PRETTY CRAFTY Women are sewing at home to make their own fashion statements
Time Bonus Section March 2005: Connections Pretty Crafty In a world of retail uniformity, women are sewing at home to make their own fashion statements By STACIE STUKIN
BRIDGET BARRETT FOR TIME
Melissa Dettloff poses at a skating rink in Troy, Mich., in some of her designs, made from oversize T shirts, which she sells on her website
Tuesday, Mar. 01, 2005
One brutal Winter's day in New York City, Lisa Bradley, 43, found herself admiring a very bright chartreuse fake-fur coat in the junior department of Saks Fifth Avenue. "It cost $700, and I thought that was insane," says Bradley, a professor at the Tyler School of Art near Philadelphia. "So I decided to make my own." She bought a $100 sewing machine and a hundred dollars' worth of fake orange fur, and when she was done, she had a full-length shawl collar coat with fold-up cuffs. More important, she had taught herself to sew. "I knew if I could make this coat, I would gain a lifetime ability to make things I love."

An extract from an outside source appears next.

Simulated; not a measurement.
{"formula": "LaGeBi", "space_group": "Cmcm", "property": "optical response and colour of a metal", "method": {"name": "r²SCAN+rVV10", "program": "dft", "known_error": "In our tests on 21 metals, its reflectance near 633 nm missed the measured one by 4 percentage points in the median, but by 19 to 28 in copper, TiN and AuAl₂, and in an earlier test by 38 in VN."}, "notes": ["The spectrum is that of independent particles, without local fields or spin–orbit coupling. The free electrons' damping isn't calculated, but taken as 0.1 eV. The transitions between bands are smeared by 0.1 eV, and their lifetimes, which would smooth peaks and dips, are left out.", "A reflectance is a flat surface's at normal incidence, and the colour is that of its mirror reflection in daylight. They and ε are means over polarisations. The film is free-standing and has that mean ε, and the sunlight is AM1.5G. The sphere is far smaller than the wavelength, and a value for a range is a mean over photon energy. The dip is the lowest clear local minimum from 390 to 750 nm, and its place is only rough.", "r²SCAN+rVV10 misplaces the f levels of La, so the transitions from or to them are unreliable.", "The lowest plasmon is taken as the first energy at which ε₁ rises through zero with an ε₂ under 2, or under 5 if that zero is sharp. The strongest peak of energy loss can lie far higher. Over 8 eV ε₁ often grazes zero, so the plasmon can be many eV wide, and another zero could have counted. Its energy hasn't been tested against measurement."], "values": {"unscreened_plasma_energy_of_free_electrons_eV": 4.74, "least_unscreened_plasma_energy_over_polarisations_eV": 1.7, "polarisation_of_plasmon_and_onset": "along a", "lowest_plasmon_eV": 13.88, "interband_onset_eV": null, "reflectance_percent": {"450 nm": 49, "550 nm": 47, "633 nm": 50, "650 nm": 51}, "permittivity_at_633_nm": {"ε1": 2.6, "ε2": 14}, "dip_in_reflectance": {"wavelength_nm": 510, "reflectance_percent": 45}, "interband_ε2": {"0.5 eV": 44, "0.75 eV": 32, "1 eV": 25, "1.25 eV": 18, "1.5 eV": 14, "2 eV": 14, "3 eV": 15, "5 eV": 8.8}, "colour_CIELAB": {"L*": 75, "a*": 4, "b*": -1, "C*": 4}, "sunlight_absorbed_by_an_opaque_piece_percent": 42, "daylight_through_a_10_nm_film_percent": 31, "width_of_hyperbolic_range_eV": 0.61, "absorption_of_a_small_sphere_in_water_um2_per_um3": {"400 to 700 nm": 16, "700 to 1350 nm": 5.1}, "mean_interband_ε2_from_800_to_2500_nm": 25}, "structure": {"cell": {"a": 4.551, "b": 17.757, "c": 4.205}, "sites": [["La", "4c", 0, 0.0976, 0.25], ["Ge", "4c", 0, 0.4559, 0.25], ["Bi", "4c", 0, 0.7472, 0.25]], "relaxed_in": "r²SCAN+rVV10", "starting_structure": "a calculated one from the Alexandria database"}, "ground_state": {"method": "r²SCAN+rVV10", "program": "dft", "energy_above_hull_meV_per_atom": 26, "magnetic_order": "none"}, "notes_on_the_results": {"notes": ["The free electrons' plasma energy is 4.74 eV (6.1 along a, 1.7 along b and 5.3 along c). The plasmon is given for light polarised along a, where the crystal conducts best. That polarisation's ε₁ first rises through zero at 2.45 eV, but with an ε₂ of 12 that is too damped to count as a plasmon. The lowest zero that is sharp, or has little loss, is the plasmon at 13.88 eV.", "Up to 8 eV, the mean ε₂ of the transitions between bands has a local peak of 16 at 2.7 eV. For light polarised along a, the ε₂ of the transitions between bands is already over 1 at 0.3 eV, the lowest energy that is looked at, so no onset is given. A clear window, in which it stays under 1 just above the plasmon, is looked for only where the plasmon lies under 5 eV.", "At 633 nm, by axis, ε is −3.3 + 12i along a, 15 + 15i along b and −3.8 + 14i along c. Depending on the polarisation, it reflects 52% along a, 44% along b and 54% along c, a contrast of 10 points.", "The absorption of a small sphere of it in water has no strong, clear peak between 0.5 and 5 eV, but rises to 61 μm² per μm³ by 5 eV. The sphere's plasmon needs ε₁ near −3.5 and a small ε₂.", "From 0.45 eV to 1.06 eV the crystal is hyperbolic: ε₁ is negative for one polarisation and positive for another, and in both larger in size than ε₂. The loss matters least at 0.60 eV, where ε is −95 + 50i along a, 19 + 14i along b and −84 + 79i along c. Its lower end is set by the positive ε₁, and just beyond it ε is 13 + 14i along b. Its upper end is set by the positive ε₁, and just beyond it ε is 16 + 16i along b."]}, "run_times": {"this_property": ["r²SCAN+rVV10 single point with independent-particle optics (6 atoms, 360 k-points, 180-point k-mesh for the optics, 113 bands, k·p interpolation between the k-points): 2.2 min on 4 vCPUs (AMD EPYC)."]}}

That was nine years ago. Since then, Bradley has discarded the orange coat as a victim of '90s color schemes, but she continues to craft her own fashions. She has recently taken to purchasing vintage skirts from thrift stores and embellishing them with images she has either photographed or created on her computer. She prints them on transfer paper and, with a household iron, customizes the skirts by applying the images to the fabric. "I love the creativity without the pressure of worrying about what's in style," she marvels. "I'm my own arbiter of what's fashionable."
Just when you thought it was all about knitting, a much broader craft-it-yourself movement has emerged that's altering modern views about the domestic arts and enabling anyone with the will, the imagination and a sewing machine to create one-of-a-kind fashions. The movement is driven by style-conscious women who are bored by the cookie-cutter apparel sold at stores like Gap and Banana Republic. It's spread by websites like craftster.org and getcrafty.com which serve as latter-day sewing circles--places to trade ideas, share patterns and post pictures of your best work. And it's made possible in part by innovative hardware: a new generation of easy-to-use sewing machines equipped with LCD screens that allow you to view and manipulate stitches even before they hit the fabric. Some even connect with your personal computer--no home-ec experience required.
This is not a nostalgia movement. While plenty of women still cut clothes from Simplicity patterns, there is a distinctly hip subset of fashionable crafters who are more interested in sewing as an expression of individuality than as a tradition. "This isn't your grandmother's craft," observes Bostonian Leah Kramer, 30, who likes to take old boxy rock-concert T shirts and transform them into baby-doll fashion statements. "One way to express your creativity is your clothing. If you make a cool dress out of some sheets that you bought at a thrift store, that says a lot about who you are."
That creative urge has found expression all over the Internet, where hundreds of websites and blogs allow crafty gals and even some guys to find comrades and get tips on how to turn a pillowcase into a skirt or how to sew felt on a blouse. Craftster org which Kramer founded a year ago, has more than 20,000 registered members and attracts 250,000 visitors a month. It has a sensibility that's not exactly homespun. "There are no craft hearts, bunnies or toilet-paper cozies without irony on Craftster," Kramer explains by telephone from her Somerville, Mass., store called Magpie on Huron, which specializes in vintage kitsch and quirky goods made by crafters like herself.